Steak Au Poivre
Adapted from www.foodnetwork.com, Alton Brown.
Steak Au Poivre
ingredients:
4 beef tenderloin steaks, 1.5 inches thick, room temperature
2 tbsp whole peppercorns
1/3 cup cognac/brandy/dark beer
1 cup half-and-half
2 tbsp butter
1 tsp olive oil
salt, to taste
Directions:
Crack the peppercorns with a mortar and pestle/ mallet and pie pan/ brute strength. Pour decimated (not a technical term) pepper into flat plate. Salt both sides of the steaks liberally. “dip” the tops (and botooms, depending on your perspective) of each steak into the pepper. Put a stainless steel skillet over medium-high heat. Add the butter and olive oil. Once the fat begins to just barely smoke, add the steaks. Cook steaks for four minutes on either side for medium rare. Keep in mind that the “finger” technique to check for steak doneness doesn’t work all that well with tenderloin since it is so… tender. The steaks will feel like they are more rare than they actually are.

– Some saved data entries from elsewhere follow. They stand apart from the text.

Q: What does an ML model of a dielectric-dependent hybrid + spin-orbit coupling give for SrSnO3/LaAl0.25Lu0.75O3 on SrZrO3(001) (remark: this method failed a lab check)?
A: The conduction-band edge of LaAl0.25Lu0.75O3 above that of SrSnO3 is 3.29 eV.

Task: estimate the ML-r2SCAN meta-GGA result for a neutral Te vacancy (Vac_{Te}) in YV11Te18 (P1, no. 1) (Te-rich).
Answer: ΔEf 2.19 eV

Task: estimate the ML-r2SCAN+rVV10 result for K2Cu(PbO3)2 (Fdd2, no. 43).
Answer: formation enthalpy -1.22 eV per atom

Task: estimate the ML-HSE06 hybrid DFT result for the (118) surface plane of Gd2VO4(AsO4) (I-4m2, no. 119) (from the bulk band edges).
Answer: ionization potential (IP) 8.65 eV

Task: estimate the ML-r2SCAN with HSE06's shift result for glassy GeAsSbTe (atomic ratio Ge:As:Sb:Te = 15:13:8:64) (remark: a learned potential made the glass; this method failed a lab check).
Answer: predicted optical band gap (Tauc) 0.62 eV

Q: What does ML-r2SCAN meta-GGA give for GdDy2Al2CNO4 (P1, no. 1)?
A: The lattice contribution to the thermal conductivity at 300 K (directional average, single isotope per element, r2SCAN + BTE) is 6.4 W m⁻¹ K⁻¹.

Q: What does ML-r2SCAN+rVV10 give for Rb3SbO3 (P213)?
A: The lattice contribution to the thermal conductivity at 300 K (directional average, single isotope per element, r2SCAN + BTE) is 0.65 W m⁻¹ K⁻¹.

Task: estimate the ML-r2SCAN+rVV10 with HSE06 band edges result for HfS2(0001) covered by Cu2HgSiTe4(001), coincidence cell 2.
Answer: valence-band edge of Cu2HgSiTe4 above that of HfS2 1.46 eV

Q: What does ML-r2SCAN+rVV10 give for the CaWO4(001)/La2Si2O7(011) interface (remark: this method failed a lab check)?
A: The work of separation W_sep is 0.76 J/m2.

Task: estimate the ML-r2SCAN meta-GGA result for the (100) surface of NiTa2O6 (Pbam).
Answer: ionization potential (IP) 7.14 eV

Q: What does ML-r2SCAN+rVV10 give for the cubic ZrO2(110)/ZnAl2O4(110) interface (remark: this method failed a lab check)?
A: The work of separation W_sep is 2.27 J/m2.

Task: estimate the ML-r2SCAN meta-GGA result for Ho2BVO6 (Pm, no. 6).
Answer: formation enthalpy -3.35 eV per atom

Task: estimate the ML-r2SCAN+rVV10 result for glassy In20.1Ge11Mg4.7Zn3.6O60.6 (remark: a learned potential made the glass).
Answer: formation energy -1.88 eV per atom

Task: estimate the ML-r2SCAN meta-GGA result for the ScNbN2(110) surface (P4/mmm, no. 123).
Answer: adsorption energy E_ads of S at the r2SCAN level -1.43 eV

Q: What does ML-r2SCAN meta-GGA give for Y5Mg5Fe6Ni4 (R3m, no. 160)?
A: The formation enthalpy is -0.06 eV per atom.

Task: estimate the ML-r2SCAN+U result for Ag3Mn2O4 (P6_3/mmc, no. 194).
Answer: formation enthalpy -1.19 eV per atom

Once the steaks are done cooking, remove to a plate and cover with aluminum foil or a large bowl to keep warm and prevent condensation from falling back on the steaks. Pour out excess fat from your skillet. Return the skillet to high heat. Deglaze the pan with your alcohol of choice. (If using high-proof alcohol such as cognac or brandy, make sure to flame the gases that come off the liquid so you don’t start a fire unintentionally.) Scrape the yummy bits off the bottom of the pan with a fork. Let the liquid boil for a minute or so, then slowly add the half-and-half or cream. Cook on high heat until the sauce coats the back of a spoon.
You can now return the steaks to the sauce and coat, or, as I prefer, dip the bottoms of the steaks into the sauce, plate, and then spoon additional sauce on the tops. This ensures that each steak gets plenty of sauce without ruining the crispy crust produced by the peppercorns. It also makes the presentation nicer.